How to complete this task: Reproduce exactly, and only, the lines below from the one containing "InGa & r²SCAN+rVV10 & 0.5 \\" through the one containing "In7AlAs8 & F-43m".

[Extracted data entries]
Crystal & Space group & System & Functional & Tensile surface stress averaged over directions [N/m] \\
\hline
Li6 Na1 O8 Rb1 Si2 & C2/m, #12 & (100) face, terminated by Rb over 2 O & r²SCAN & -0.2 \\
Sb2S3 & C2/m & (100) surface, ending in S over SbS & r²SCAN+rVV10 & 0.0 \\
La4Ge3 & I-43d & (110) surface, ending in half a plane of La over LaGe & r²SCAN & 0.9 \\
Sc2Nb3Si4 & Pnma & (001) surface, ending in half a plane of Nb over 2 Si, Si, Si, Sc2Nb2, Sc2Nb2, Si, Si, 2 Si, 2 Nb and 2 Si & r²SCAN & 1.3 \\
Ge3 O1 Y5 & P6$_3$/mcm, #193 & (0001) face, terminated by a half-occupied layer of Y$_2$O over Y$_3$Ge$_3$ & r²SCAN & 0.3 \\
Nb1 Pd3 Zn2 & P4/mmm, #123 & (001) face, terminated by a half-occupied layer of Pd over Zn, Pd and Nb & r²SCAN & 0.7 \\
Dy1 Zn2 & Imma, #74 & (001) face, terminated by 2 Zn over Dy & r²SCAN & 0.1 \\
Sr2CoMoO6 & C2/m & (20-1) surface, ending in half a plane of Co over O & r²SCAN+U & -1.4 \\
Au2 Mg1 Y1 & Fm$\bar{3}$m, #225 & (110) face, terminated by Au2 Mg1 Y1 over Au2 Mg1 Y1 & r²SCAN & 1.5 \\
chalcopyrite In$_{0.5}$Ga$_{0.5}$Sb & - & (110) face, terminated by Sb over InGa & r²SCAN+rVV10 & 0.5 \\
B2 C2 La1 & P4/mbm, #127 & (100) face, terminated by a half-occupied layer of La over B & r²SCAN & -0.4 \\
Cu1 Fe1 Ge2 Mn1 & Pmma, #51 & (100) face, terminated by a half-occupied layer of FeGe$_2$ over MnCu & r²SCAN & 0.4 \\
copper iodate (Cu(IO$_3$)$_2$) & P2$_1$/m, #11 & (100) face, terminated by O over I and 4 O & r²SCAN+rVV10 & 0.5 \\
Li1 Nb10 O18 & P2$_1$/c, #14 & (010) face, terminated by a half-occupied layer of O over Nb, 2 Nb, 2 Nb, LiO$_8$, 2 Nb, 2 Nb, Nb, 10 O and Nb & r²SCAN & -0.4 \\
C1 F1 La1 & C2/m, #12 & (001) face, terminated by F over La & r²SCAN & 1.4 \\
In7AlAs8 & F-43m & (100) surface, ending in half a plane of In over 4 As & r²SCAN+rVV10 & 0.4 \\
Cr2 O16 P5 & P2/c, #13 & (100) face, terminated by a half-occupied layer of O over a half-occupied layer of O and O & r²SCAN & -0.1 \\
LaNiO3 & R-3c & (10-11) surface, ending in half a plane of LaO over O & r²SCAN & 0.3 \\
Rh1 Sb1 Sr1 & P2$_1$/c, #14 & (001) face, terminated by Rh over Sr & r²SCAN+rVV10 & 0.5 \\
Ag2 Ba1 Ge2 & I4/mmm, #139 & (001) face, terminated by a half-occupied layer of Ag over Ge & r²SCAN & -0.8 \\
ordered ZnTe$_{0.5}$Se$_{0.5}$ & Cm, #8 & (010) face, terminated by Zn$_2$TeSe over Zn$_2$TeSe & r²SCAN+rVV10 & 0.3 \\
perovskite MnVO$_3$ & - & (100) face, terminated by 2 O over MnO & r²SCAN & 0.1 \\
Ni1 P3 Si3 & P2$_1$, #4 & (001) face, terminated by P over SiP & r²SCAN & 2.6 \\
Co2 Pt1 & C2/m, #12 & (11$\bar{2}$) face, terminated by Co2 Pt1 over Co2 Pt1 & r²SCAN & 2.6 \\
Computed values

- Mn1 Ni6 Se8 [Fm-3m, #225]: PBE (remark: doubtful) largest atomic spin magnetic moment 2.799 μ_B
- Ga2 N1 P1 [P3m1, #156], under biaxial strain of -1% in the (0001) plane: PBEsol strain component in the direction normal to (0001) 0.463 %
- C3 Si3 Sn2 Zr2 [R3m, #160]: rev-vdW-DF2 heat of formation 0.18 eV/atom
- Co2 Ir1 Ru1 [C2/m, #12], +0.8% [010] uniaxial strain: LDA mean density of states in a window of roughly ±0.2 eV centred on E_F 1.468 states/eV per atom, average electron speed at the Fermi level 3.287 10⁵ m/s, degree of spin polarisation around E_F -7.72 %, largest atomic spin magnetic moment 1.256 μ_B
- ordered Sn₀.₁₂₅Si₀.₃₇₅Ge₀.₅ [P-43m, #215], under biaxial strain of +2% in the (001) plane: PBEsol V/N 23.4 Å³ per atom
- Al1 N3 Y2 [I4/mmm, #139]: PBE0@PBE calculated E_gap 2.25 eV
- ordered Ga₀.₅Al₀.₅N [P3m1, #156], under biaxial strain of +1.5% in the (11-20) plane: r²SCAN harmonic mean of the directional hole effective masses 0.619 m0, strain energy 6.391 meV per atom, half-trace of the in-plane stress tensor (compression negative) 6.243 GPa
- As1 Ir1 S1 [Pmn2₁, #31]: HSE06@PBE calculated E_gap 1.74 eV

Q: What does MACE-MPA-0 (machine-learned potential) give for triclinic CsRbK$_{2}$PdPtTe$_{4}$ (P1, triclinic)?
A: The mixing energy relative to CsRbK$_{2}$Pt$_{2}$Te$_{4}$ and CsRbK$_{2}$Pd$_{2}$Te$_{4}$ in the C2 structure is -2.176 meV/atom.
Calculated properties

- BiICl2 in C2/m, no. 12: optB86b-vdW calculated minimum direct band gap 2.56 eV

Calculated properties

Task: estimate the LDA result for Mg3Cu4Sn [I4/mmm].
Answer: E_f -0.02 eV atom⁻¹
Calculated properties

| Crystal | Space group | Method | Remark | Mixing enthalpy with respect to F-43m TaIrCu4 and F-43m TaIrNi4 [meV per atom] |
|---|---|---|---|---|
| TaIrCu3Ni | R3m | LDA | doubtful: it includes the strain energy of another functional's geometry | 16.58 |
| TaIrCuNi3 | R3m | LDA | doubtful: it includes the strain energy of another functional's geometry | 10.48 |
compound & system & theory & remark & ω$_{harm}$ [cm⁻¹] \\
\hline
otherwise H-terminated Si(001)-2×1 & gain peak (mostly the Si-H stretch of SiH2 bonded to C and Cl) in the infrared difference spectrum (after less before, reacting groups only, field normal to the surface, 20 cm-1 line width) of the step SiH2Cl2(g) → SiH2Cl* + Cl* (at the two atoms of one dimer (bare Si and bare C)), cell covering 2.4 square nanometres & r²SCAN+rVV10 & the product may have lower forms & 2178 \\
amorphous SiO2 with 4.1 OH per nm² & band of the twist of CH2 bonded to C and Si (mixed with the rock of CH3 bonded to C; the lower in wavenumber of 2 such; one mode per cell) at the reacting site after the step O-H* + Si(nPr)Cl3 → O-Si(nPr)Cl2* + HCl, 1.5 nm² cell & r²SCAN+rVV10 & such values missed their lab check in r2SCAN+rVV10; one small patch, and a learned potential made the glass; the product may have lower forms & 1012 \\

Simulation summary

orthorhombic Y$_{2}$PdNiAl$_{4}$ (Amm2, no. 38) / AM05 / density of electronic states g(E) within roughly 0.2 eV on either side of the Fermi level: 0.451 states/eV per atom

Computed values

At the r2SCAN level, Mg5Ir6Sn (Cmmm) shows an Ir 5d PDOS at EF (states/eV/Ir atom) of 0.46, a Sn 5s PDOS at EF (states/eV/Sn atom) of 0.045 and a Sn 5p PDOS at EF (states/eV/Sn atom) of 0.24.
At the r2SCAN level, FeGaPtTi (F4̄3m) shows a Ti 3d PDOS at EF (states/eV/Ti atom) of 0.38, a Fe 3d PDOS at EF (states/eV/Fe atom) of 0.53, a Pt 5d PDOS at EF (states/eV/Pt atom) of 0.15, a Ga 4s PDOS at EF (states/eV/Ga atom) of 0.018 and a Ga 4p PDOS at EF (states/eV/Ga atom) of 0.14.
According to r2SCAN, MoNi₂Rh (Pnma) has a Mo 4d PDOS at EF (states/eV/Mo atom) of 0.77, a Ni 3d PDOS at EF (states/eV/Ni atom) of 0.57 and a Rh 4d PDOS at EF (states/eV/Rh atom) of 0.51.
According to r2SCAN, GaLa₂Ni₃ (Fmmm) has a La 5d PDOS at EF (states/eV/La atom) of 0.77, a La 4f PDOS at EF (states/eV/La atom) of 0.086, a Ni 3d PDOS at EF (states/eV/Ni atom) of 0.54, a Ga 4s PDOS at EF (states/eV/Ga atom) of 0.067 and a Ga 4p PDOS at EF (states/eV/Ga atom) of 0.73.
First-principles data

cubic W3FeV4 (Im-3m), shear strain of +5.4% between the [110] and [001] directions
functional: r2SCAN meta-GGA
electronic density of states near the Fermi level (within about 0.2 eV): 0.475 states/eV per atom
energy relative to the unstrained structure: 10.22 meV atom⁻¹
shear stress component: 4.720 GPa

trigonal GaCuSe2 (P3m1)
functional: MS2
electronic density of states near the Fermi level (within about 0.2 eV): 0.143 states/eV per atom

Ni2CuAl (I4/mmm), +1% biaxial strain in the (001) plane, other dimensions held
functional: rev-vdW-DF2
electronic density of states near the Fermi level (within about 0.2 eV): 0.325 states/eV per atom
mean magnitude of the group velocity on the Fermi surface: 6.845 10⁵ m/s
energy relative to the unstrained structure: 2.410 meV atom⁻¹
mean in-plane normal stress in the tension-positive convention: 3.441 GPa

TiAuAl (P-62m), on the lattice of TiIrAl
functional: MS-PBEl
electronic density of states near the Fermi level (within about 0.2 eV): 0.825 states/eV per atom

Ta2MoWC2 (P3m1)
functional: MS-B86bl
electronic density of states near the Fermi level (within about 0.2 eV): 0.365 states/eV per atom

LuPt2Si2 (I4/mmm), on the lattice of LuCr2Si2
functional: HSEsol
electronic density of states near the Fermi level (within about 0.2 eV): 0.326 states/eV per atom

δ′-NbN, under uniaxial strain of -0.75% in the [1-100] direction
functional: TPSS
electronic density of states near the Fermi level (within about 0.2 eV): 0.199 states/eV per atom
mean magnitude of the group velocity on the Fermi surface: 4.370 10⁵ m/s

rhombohedral Ga2InGe (R-3m)
functional: HSE06 hybrid DFT
electronic density of states near the Fermi level (within about 0.2 eV): 0.402 states/eV per atom
mean magnitude of the group velocity on the Fermi surface: 11.13 10⁵ m/s

tetragonal RbF2 (I4/mmm)
functional: MS1
electronic density of states near the Fermi level (within about 0.2 eV): 1.561 states/eV per atom
mean magnitude of the group velocity on the Fermi surface: 0.881 10⁵ m/s

tetragonal Mg2Sr2SiGe (P4mm), under uniaxial strain of -0.75% in the [110] direction
functional: WC
electronic density of states near the Fermi level (within about 0.2 eV): 0.101 states/eV per atom

tetragonal YLa2Mg (P4mm), biaxially strained by -0.8% in the (001) plane
functional: HSE06 hybrid DFT
electronic density of states near the Fermi level (within about 0.2 eV): 1.025 states/eV per atom
mean magnitude of the group velocity on the Fermi surface: 2.957 10⁵ m/s
energy relative to the unstrained structure: 0.673 meV atom⁻¹
mean in-plane normal stress in the tension-positive convention: -0.310 GPa

orthorhombic PtRh3Mo4 (Cmm2)
functional: r2SCAN+SOC
electronic density of states near the Fermi level (within about 0.2 eV): 0.607 states/eV per atom

tetragonal Zn4Ca (I4/mmm)
functional: WC
electronic density of states near the Fermi level (within about 0.2 eV): 0.493 states/eV per atom

hexagonal Al2NiPtTi2 (P-6m2)
functional: HISS
electronic density of states near the Fermi level (within about 0.2 eV): 0.505 states/eV per atom

orthorhombic Al4NiPt2Rh (Cmmm)
functional: HSE06 hybrid DFT
electronic density of states near the Fermi level (within about 0.2 eV): 0.309 states/eV per atom

V3Mo5 (Im-3m)
functional: LDA (VWN)
electronic density of states near the Fermi level (within about 0.2 eV): 0.552 states/eV per atom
compound	theory	remark	thermochemical threshold Eth(0 K) [eV]
electron-impact polar dissociation of CdF gas to F⁻ + Cd⁺	ωB97M-V//ωB97X-D3(BJ)	not checked against measurements	8.05
SiHBrI + F⁺ + 2e⁻ channel in the electron ionization of gas-phase SiHFBrI	B2GP-PLYP-D3(BJ)//ωB97X-D3(BJ)	not checked against measurements	23.70
reaction TiCl2(NH2)2(g) + e⁻ → TiCl2(NH2)⁺(g) + NH2⁻(g) + e⁻	r2SCAN-D4//ωB97X-D3(BJ)	not checked against measurements	10.82
dissociative electron capture by gaseous WF3Cl3 to give WF3Cl2 + Cl⁻	r2SCAN-D4//ωB97X-D3(BJ)	not checked against measurements	-0.55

{"formula": "Ca3Ni4Si2", "sg": "C2/m", "xc": "r2SCAN meta-GGA", "elastic constant C11 [GPa]": 116, "elastic constant C12 [GPa]": 44.6, "elastic constant C13 [GPa]": 45.1, "elastic constant C22 [GPa]": 177, "elastic constant C23 [GPa]": 62.0, "elastic constant C33 [GPa]": 129}
{"formula": "InAuAg2", "sg": "F-43m", "xc": "r2SCAN meta-GGA", "Im ε_inter at ħω = 0.5 eV": 53, "Im ε_inter at ħω = 0.75 eV": 38, "Im ε_inter at ħω = 1 eV": 11, "Im ε_inter at ħω = 1.25 eV": 5.0, "Im ε_inter at ħω = 1.5 eV": 2.7, "Im ε_inter at ħω = 2 eV": 5.1}
{"formula": "PtRh3Ru3", "sg": "P63/m", "xc": "r2SCAN meta-GGA", "450 nm reflectance [%]": 72, "550 nm reflectance [%]": 74, "633 nm reflectance [%]": 72, "650 nm reflectance [%]": 72}
{"formula": "W2La5O12", "sg": "C2/m", "xc": "r²SCAN+U", "absolute value of the spin moment μ_S at the W site (SOC included) [μB]": 0.18, "net spin moment with SOC [μB per formula unit]": 0.98}
{"formula": "ReGd2B6", "sg": "Pbam", "xc": "r2SCAN meta-GGA", "saturation magnetisation μ_0M_s [T]": 1.63, "spin polarization of the density of states at the Fermi level [%]": -1}
{"formula": "LiNaRb2O2", "sg": "Ibam", "xc": "HSE06 hybrid DFT", "computed VBM–CBM gap [eV]": 4.05}
{"formula": "PtPd2Rh", "sg": "P63/mmc", "xc": "r2SCAN meta-GGA", "ρλ product along the least favorable axis [×10⁻¹⁶ Ω m²]": 17.2}
{"formula": "Zn2Rh4MnHf", "sg": "P4/mmm", "xc": "r2SCAN meta-GGA", "remark": "metallic, and in good metals electrons carry most of the heat", "ratio of bulk to shear moduli (K/G)": 2.39, "longitudinal wave speed c_L [km s⁻¹]": 5.15, "speed of sound (transverse waves) [km s⁻¹]": 2.67, "v_m [km s⁻¹]": 2.99, "Debye characteristic temperature [K]": 366, "glass limit of κ_lat [W/mK]": 0.99}
{"formula": "Pd10Mg5Si16", "sg": "F-43m", "expt.": "volume 16.09 Å³/atom (diffraction)", "xc": "r2SCAN meta-GGA", "V/N [Å^3/atom]": 16.1}
{"formula": "UMgCsBr6", "sg": "P-31c", "xc": "r²SCAN+U", "average QTAIM atomic volume of Cs [Å³]": 40.7, "average QTAIM atomic volume of Mg [Å³]": 6.1, "average QTAIM atomic volume of U [Å³]": 23.1, "average QTAIM atomic volume of Br [Å³]": 42.5}
{"formula": "SnPd6Ba2Ge", "sg": "C2/m", "xc": "r2SCAN meta-GGA", "ρλ product along the least favorable axis [×10⁻¹⁶ Ω m²]": 24.6}
{"formula": "SnMg", "sg": "R-3m", "xc": "r2SCAN meta-GGA", "number of electrons in occupied 5s states per Sn atom": 1.8, "centre of gravity of the occupied Sn 5s states with respect to the Fermi energy [eV]": -7.23, "number of electrons in occupied 5p states per Sn atom": 3.4, "centre of gravity of the occupied Sn 5p states with respect to the Fermi energy [eV]": -2.72}
{"formula": "Cu2PdCa2", "sg": "Immm", "xc": "r2SCAN meta-GGA", "N(E_F) [per eV per atom]": 0.43}
{"formula": "RhTi3N", "sg": "Cmcm", "xc": "r2SCAN meta-GGA", "modulus of elasticity in shear [GPa]": 96.0, "elastic modulus (E) [GPa]": 248, "Poisson's ratio": 0.29, "ρ_calc [g/cm3]": 6.47, "bulk modulus [GPa]": 201, "universal anisotropy index A^U": 0.26}
{"formula": "SnZrHf2", "sg": "P4/mmm", "xc": "r2SCAN meta-GGA", "N(E_F) [per eV per atom]": 0.81}
{"formula": "IrZnF6", "sg": "R-3", "xc": "r²SCAN shifted to the HSE06 gap", "long-wavelength refractive index": 1.71, "optical dielectric constant": 2.92, "n(589 nm)": 1.92, "optical birefringence (λ → ∞)": 0.044, "Δn at 589 nm": 0.307, "lowest photon energy with direct absorption coefficient α_dir ≥ 1 μm⁻¹ [eV]": 2.12}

Reply:
chalcopyrite In$_{0.5}$Ga$_{0.5}$Sb & - & (110) face, terminated by Sb over InGa & r²SCAN+rVV10 & 0.5 \\
B2 C2 La1 & P4/mbm, #127 & (100) face, terminated by a half-occupied layer of La over B & r²SCAN & -0.4 \\
Cu1 Fe1 Ge2 Mn1 & Pmma, #51 & (100) face, terminated by a half-occupied layer of FeGe$_2$ over MnCu & r²SCAN & 0.4 \\
copper iodate (Cu(IO$_3$)$_2$) & P2$_1$/m, #11 & (100) face, terminated by O over I and 4 O & r²SCAN+rVV10 & 0.5 \\
Li1 Nb10 O18 & P2$_1$/c, #14 & (010) face, terminated by a half-occupied layer of O over Nb, 2 Nb, 2 Nb, LiO$_8$, 2 Nb, 2 Nb, Nb, 10 O and Nb & r²SCAN & -0.4 \\
C1 F1 La1 & C2/m, #12 & (001) face, terminated by F over La & r²SCAN & 1.4 \\
In7AlAs8 & F-43m & (100) surface, ending in half a plane of In over 4 As & r²SCAN+rVV10 & 0.4 \\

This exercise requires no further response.